These days divorce proceedings often involve alternative dispute resolution. Arbitration or mediation can be available in lieu of court proceedings, can be mandatory steps in the divorce process, or can be used to decide specific issues within a divorce. A growing number of states are facing the question of whether decisions about child custody and parental visitation can be decided through binding arbitration. Today, New Jersey became the latest state to answer yes.

Despite all the upsides to alternative dispute resolution, one arguable downside can be that it's often extremely difficult to challenge the results of a binding arbitration. This means that the parties opting to resolve divorce issues through binding arbitration rather than in court can't appeal the arbitrator's decision to the same extent that they would be able to appeal a court decision.

Of all divorce related decisions, custody awards can be the most hotly contested, and the most likely to be appealed. So, should parents be allowed to settle these issues outside the range of court challenge?

Today, in its unanimous decision, the New Jersey Supreme Court said yes. According to the court's opinion, it joins the majority of states that have faced the question, including Colorado, Michigan and Pennsylvania.

The court held that parents' rights to freely raise their children without undue judicial interference mean that parents can agree to arbitrate custody battles. It carved out an exception where the court can step in if a case is made that the arbitration decision poses a threat of harm to the child.
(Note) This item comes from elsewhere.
transition-state theory on rev-vdW-DF2//r2SCAN+rVV10 predicts that the reaction O-H* + Hf(OtBu)4 → O-Hf(OtBu)3* + tBuOH (Hf(OtBu)4 = tetrakis(tert-butoxo)hafnium) at a full inhibitor layer of butylphosphonic acid (bound by BuPO3H2 + OH* → PC4H10O3* + H2O; 3.3 per nm²) on amorphous HfO2 with 6.7 OH per nm² (1.19 nm² cell, gas at 10 Pa) (remark: not checked against measurements; crowded by its periodic images; from a constrained structure, not a true saddle; one patch of a glass that a learned potential made; other bonds change too; the final products' energy is unknown; with estimated vibrations) has a log10 of the net turnover frequency in s⁻¹ at 150 °C, neglecting competing reactions of -85.3, a log10 of the net turnover frequency in s⁻¹ at 250 °C, neglecting competing reactions of -70.6 and a log10 of the net turnover frequency in s⁻¹ at 350 °C, neglecting competing reactions of -60.6. ωB97M-V//ωB97X-D3(BJ) gives the reactant adduct in the vapor-phase protolysis step TiCl$_4$ + N$_2$H$_4$ → Ti(NH$_2$NH)Cl$_3$ + HCl (total electron spin 0) (remark: not checked against measurements) a relative enthalpy ΔH at 298 K (isolated reactants taken as zero) of -74.7 kJ mol⁻¹. r2SCAN+rVV10 gives a vacuum-separated ZrO$_2$ (101) slab containing 10 cation planes and constructed from the non-centrosymmetric orthorhombic structure (space group Pca2_1) (polar axis: c, adsorbates: none, face labels: as-cut polarization) (remark: not checked against measurements; the film left that phase as it relaxed, and what it became depends on the search) an average bond distance in metal layer 7 counting from the positively polarised surface of 2.147 Å, an average bond distance in metal layer 8 counting from the positively polarised surface of 2.143 Å, an average bond distance in metal layer 9 counting from the positively polarised surface of 2.142 Å and an average bond distance in metal layer 10 counting from the positively polarised surface of 2.074 Å. transition-state theory on PBEsol with r2SCAN+rVV10's prefactor gives a single rhodium atom on the (100) face of copper (remark: the same calculation in r2SCAN+rVV10 missed its lab check on barriers) a hopping rate per path in the easiest direction at 25 °C of 0.00015 s⁻¹, a hopping rate per path in the easiest direction at 100 °C of 0.29 s⁻¹, a hopping rate per path in the easiest direction at 250 °C of 1700 s⁻¹ and a hopping rate per path in the easiest direction at 400 °C of 210000 s⁻¹. RPBE//rev-vdW-DF2 predicts that the reaction SiH3CH3* → CH3* + SiH3* on Ni/Si-terminated NiSi(111) (remark: the reactant is unbound in this method, so this means little) has an activation barrier relative to the adsorbed reactant of 1.51 eV. r2SCAN+rVV10 gives Hf(NMe2)4 adsorbed on bare Ir(111) (coverage 0.98 per nm², intact) (remark: this method missed its lab check) an adsorption energy E$_{ads}$ (negative = exothermic) of -4.11 eV. RPBE//rev-vdW-DF2 predicts that Mo(C$_6$H$_6$)$_2$* → Mo(C$_6$H$_6$)* + C$_6$H$_6$* on Mo(110) with 1.7 C$_6$H$_6$/nm² preadsorbed (lateral cell area: 1.75 nm²) (remark: the clean surface's value is doubtful; DFT didn't follow the whole path; it binds differently on the clean surface) has a transition-state energy relative to that on the clean surface, both referenced to the gas phase of 1.33 eV. HSE06 predicts that the complex formed by O-site F and Si-site P in alpha-quartz SiO$_2$ (P3$_2$21, trigonal) (charge +1, spin 1/2, about C1 symmetry, nucleus: O with 2 Si at 1.61 to 1.62 Å, 3.32 Å from the atom with the most spin) (remark: this charge is never the stable one) has a smallest-magnitude principal value of the ¹⁷O hyperfine tensor of -1.82 MHz, a ¹⁷O principal hyperfine coupling constant (middle by magnitude) of -1.87 MHz, a largest-magnitude principal value of the ¹⁷O hyperfine tensor of -5.09 MHz and a core correction A$_{1c}$ to the ¹⁷O Fermi-contact hyperfine coupling of 0.59 MHz. r2SCAN gives TaN (P-6m2, hexagonal) (structure type WC, shear plane (10-10), shear direction [-12-10], other σ$_{ij}$ = 0) a shear force per unit deformed area at 1.4% shear strain of 3.22 GPa, a shear force per unit deformed area at 3.5% shear strain of 8.33 GPa, a shear force per unit deformed area at 7% shear strain of 16.9 GPa, a shear force per unit deformed area at 10.5% shear strain of 24.7 GPa, a shear force per unit deformed area at 14% shear strain of 31.6 GPa and a shear force per unit deformed area at 17.5% shear strain of 37.2 GPa. HSE06 on r2SCAN+rVV10 geometries gives the polar Pca2₁ phase of ZrO$_2$ with 3.12 cat.% Gd and 3.12 cat.% Nb (fully relaxed at zero stress, one Zr$_{30}$GdNbO$_{64}$ special quasirandom structure, uniform switching path that exchanges the polar and spacer layers) (remark: the band's highest image may be no saddle; another path to the same state is lower; 4f levels left out) a calculated energy band gap (at the transition state) of 5.19 eV. r2SCAN+rVV10 gives polar o-phase HfO$_2$ with Zr on 75% of cation sites, the dopants occupying neighbouring cation planes one after another, perpendicular to the Pca2_1 c axis (crossing pathway (O through the cation planes, via Pbcm), uniform ferroelectric switching in a Zr$_{24}$Hf$_8$O$_{64}$ supercell at zero stress) a transition-state cell volume normalized per cation site of 32.82 Å^3 and a calculated energy band gap (at the transition state) of 4.58 eV. HSE06 predicts that an O vacancy near the interfaces of Hf$_{0.5}$Zr$_{0.5}$O$_2$ over SiO$_2$ on Si(001) (4.6 Å into the amorphous Hf0.5Zr0.5O2 from interface 2, the first interface of SiO2 with Hf0.5Zr0.5O2, total charge +1, reaction: H in the O vacancy → the vacancy + H on a nearby anion) (remark: one path at one site in one model; an end point may not be fully relaxed; more than one step, with one saddle converged; the path dips below its start; the reactants have a lower arrangement; not checked against measurements) has a ΔE‡ (forward) of 1.50 eV.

Couples wishing to use arbitration to settle custody (or any other issues), should pay strict attention to the reason why the court held that this particular couple's arbitration could not stand -- they didn't have a written agreement to arbitrate. Under New Jersey law (as well as many other states), for an arbitration to be binding, the parties must agree to arbitration voluntarily and with knowledge of the rights to judicial review they are waiving. As the court made clear for New Jersey, the agreement must be in writing.

States can also have special rules for the arbitration of custody and visitation disputes. As announced today, New Jersey now requires arbitrators of custody and visitation cases to keep a record of all documentary evidence. Additionally, all testimony must be recorded verbatim, and the arbitrator must record findings of fact and conclusions of law with a focus on the best-interests of the child.

While properly agreed and documented arbitrations can avoid almost all court challenges, courts can throw out arbitration decisions that fail to meet these heightened evidentiary standards.